■ **WHAT THIS TASK INVOLVES**:
This exercise needs the complete data reproduced exactly.
** DATA EXTRACT follows **
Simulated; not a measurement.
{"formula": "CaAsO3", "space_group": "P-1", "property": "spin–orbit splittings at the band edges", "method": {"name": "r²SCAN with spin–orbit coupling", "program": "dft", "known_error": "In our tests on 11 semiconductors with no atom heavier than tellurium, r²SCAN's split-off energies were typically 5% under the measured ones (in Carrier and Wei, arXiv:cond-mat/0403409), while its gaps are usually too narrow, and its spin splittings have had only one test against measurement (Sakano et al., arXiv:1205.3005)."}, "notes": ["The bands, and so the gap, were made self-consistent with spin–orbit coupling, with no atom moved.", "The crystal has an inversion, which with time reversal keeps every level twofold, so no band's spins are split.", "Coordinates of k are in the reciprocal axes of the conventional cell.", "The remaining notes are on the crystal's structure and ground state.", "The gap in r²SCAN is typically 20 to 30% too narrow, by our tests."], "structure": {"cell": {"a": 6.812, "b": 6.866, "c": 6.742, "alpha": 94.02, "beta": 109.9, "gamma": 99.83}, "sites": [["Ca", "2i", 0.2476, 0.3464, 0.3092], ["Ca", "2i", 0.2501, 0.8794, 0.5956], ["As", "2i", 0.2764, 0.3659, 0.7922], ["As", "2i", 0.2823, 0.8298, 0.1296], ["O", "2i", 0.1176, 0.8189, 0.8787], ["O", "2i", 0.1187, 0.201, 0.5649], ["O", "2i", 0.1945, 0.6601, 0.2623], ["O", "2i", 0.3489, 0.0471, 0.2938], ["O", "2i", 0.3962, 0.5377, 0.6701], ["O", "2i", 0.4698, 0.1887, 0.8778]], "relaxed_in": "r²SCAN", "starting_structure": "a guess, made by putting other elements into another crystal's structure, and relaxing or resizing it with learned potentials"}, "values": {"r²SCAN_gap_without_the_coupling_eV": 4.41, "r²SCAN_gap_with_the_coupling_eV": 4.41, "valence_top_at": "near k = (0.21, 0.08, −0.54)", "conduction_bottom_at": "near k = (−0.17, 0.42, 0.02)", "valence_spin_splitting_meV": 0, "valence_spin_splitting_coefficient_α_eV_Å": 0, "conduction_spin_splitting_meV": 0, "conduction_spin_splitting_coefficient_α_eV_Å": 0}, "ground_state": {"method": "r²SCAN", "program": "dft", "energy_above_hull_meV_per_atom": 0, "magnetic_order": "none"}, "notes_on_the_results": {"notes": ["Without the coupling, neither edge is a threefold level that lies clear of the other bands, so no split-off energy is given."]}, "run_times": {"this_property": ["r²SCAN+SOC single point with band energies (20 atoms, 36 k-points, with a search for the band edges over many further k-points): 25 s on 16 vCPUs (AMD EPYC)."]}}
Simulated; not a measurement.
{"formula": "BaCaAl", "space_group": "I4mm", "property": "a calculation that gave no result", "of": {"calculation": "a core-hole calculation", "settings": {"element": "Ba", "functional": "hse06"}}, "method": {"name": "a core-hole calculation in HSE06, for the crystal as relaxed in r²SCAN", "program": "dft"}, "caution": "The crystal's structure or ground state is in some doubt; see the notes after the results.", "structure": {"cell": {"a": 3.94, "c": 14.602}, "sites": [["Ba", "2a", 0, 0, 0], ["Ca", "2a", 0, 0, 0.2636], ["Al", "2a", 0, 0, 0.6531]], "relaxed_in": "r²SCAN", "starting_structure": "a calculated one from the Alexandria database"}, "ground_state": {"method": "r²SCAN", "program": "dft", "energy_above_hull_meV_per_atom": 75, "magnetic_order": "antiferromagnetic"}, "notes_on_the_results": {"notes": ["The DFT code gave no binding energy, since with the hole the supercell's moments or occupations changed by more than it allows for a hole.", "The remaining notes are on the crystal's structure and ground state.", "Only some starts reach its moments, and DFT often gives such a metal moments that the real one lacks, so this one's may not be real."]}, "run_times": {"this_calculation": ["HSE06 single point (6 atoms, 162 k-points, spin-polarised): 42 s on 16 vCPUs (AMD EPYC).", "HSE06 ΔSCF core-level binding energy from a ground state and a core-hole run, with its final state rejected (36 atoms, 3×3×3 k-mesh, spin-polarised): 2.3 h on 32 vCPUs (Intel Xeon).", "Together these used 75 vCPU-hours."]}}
** End of DATA EXTRACT **
■ **WORKED SOLUTION**:
Simulated; not a measurement.
{"formula": "CaAsO3", "space_group": "P-1", "property": "spin–orbit splittings at the band edges", "method": {"name": "r²SCAN with spin–orbit coupling", "program": "dft", "known_error": "In our tests on 11 semiconductors with no atom heavier than tellurium, r²SCAN's split-off energies were typically 5% under the measured ones (in Carrier and Wei, arXiv:cond-mat/0403409), while its gaps are usually too narrow, and its spin splittings have had only one test against measurement (Sakano et al., arXiv:1205.3005)."}, "notes": ["The bands, and so the gap, were made self-consistent with spin–orbit coupling, with no atom moved.", "The crystal has an inversion, which with time reversal keeps every level twofold, so no band's spins are split.", "Coordinates of k are in the reciprocal axes of the conventional cell.", "The remaining notes are on the crystal's structure and ground state.", "The gap in r²SCAN is typically 20 to 30% too narrow, by our tests."], "structure": {"cell": {"a": 6.812, "b": 6.866, "c": 6.742, "alpha": 94.02, "beta": 109.9, "gamma": 99.83}, "sites": [["Ca", "2i", 0.2476, 0.3464, 0.3092], ["Ca", "2i", 0.2501, 0.8794, 0.5956], ["As", "2i", 0.2764, 0.3659, 0.7922], ["As", "2i", 0.2823, 0.8298, 0.1296], ["O", "2i", 0.1176, 0.8189, 0.8787], ["O", "2i", 0.1187, 0.201, 0.5649], ["O", "2i", 0.1945, 0.6601, 0.2623], ["O", "2i", 0.3489, 0.0471, 0.2938], ["O", "2i", 0.3962, 0.5377, 0.6701], ["O", "2i", 0.4698, 0.1887, 0.8778]], "relaxed_in": "r²SCAN", "starting_structure": "a guess, made by putting other elements into another crystal's structure, and relaxing or resizing it with learned potentials"}, "values": {"r²SCAN_gap_without_the_coupling_eV": 4.41, "r²SCAN_gap_with_the_coupling_eV": 4.41, "valence_top_at": "near k = (0.21, 0.08, −0.54)", "conduction_bottom_at": "near k = (−0.17, 0.42, 0.02)", "valence_spin_splitting_meV": 0, "valence_spin_splitting_coefficient_α_eV_Å": 0, "conduction_spin_splitting_meV": 0, "conduction_spin_splitting_coefficient_α_eV_Å": 0}, "ground_state": {"method": "r²SCAN", "program": "dft", "energy_above_hull_meV_per_atom": 0, "magnetic_order": "none"}, "notes_on_the_results": {"notes": ["Without the coupling, neither edge is a threefold level that lies clear of the other bands, so no split-off energy is given."]}, "run_times": {"this_property": ["r²SCAN+SOC single point with band energies (20 atoms, 36 k-points, with a search for the band edges over many further k-points): 25 s on 16 vCPUs (AMD EPYC)."]}}
Simulated; not a measurement.
{"formula": "BaCaAl", "space_group": "I4mm", "property": "a calculation that gave no result", "of": {"calculation": "a core-hole calculation", "settings": {"element": "Ba", "functional": "hse06"}}, "method": {"name": "a core-hole calculation in HSE06, for the crystal as relaxed in r²SCAN", "program": "dft"}, "caution": "The crystal's structure or ground state is in some doubt; see the notes after the results.", "structure": {"cell": {"a": 3.94, "c": 14.602}, "sites": [["Ba", "2a", 0, 0, 0], ["Ca", "2a", 0, 0, 0.2636], ["Al", "2a", 0, 0, 0.6531]], "relaxed_in": "r²SCAN", "starting_structure": "a calculated one from the Alexandria database"}, "ground_state": {"method": "r²SCAN", "program": "dft", "energy_above_hull_meV_per_atom": 75, "magnetic_order": "antiferromagnetic"}, "notes_on_the_results": {"notes": ["The DFT code gave no binding energy, since with the hole the supercell's moments or occupations changed by more than it allows for a hole.", "The remaining notes are on the crystal's structure and ground state.", "Only some starts reach its moments, and DFT often gives such a metal moments that the real one lacks, so this one's may not be real."]}, "run_times": {"this_calculation": ["HSE06 single point (6 atoms, 162 k-points, spin-polarised): 42 s on 16 vCPUs (AMD EPYC).", "HSE06 ΔSCF core-level binding energy from a ground state and a core-hole run, with its final state rejected (36 atoms, 3×3×3 k-mesh, spin-polarised): 2.3 h on 32 vCPUs (Intel Xeon).", "Together these used 75 vCPU-hours."]}}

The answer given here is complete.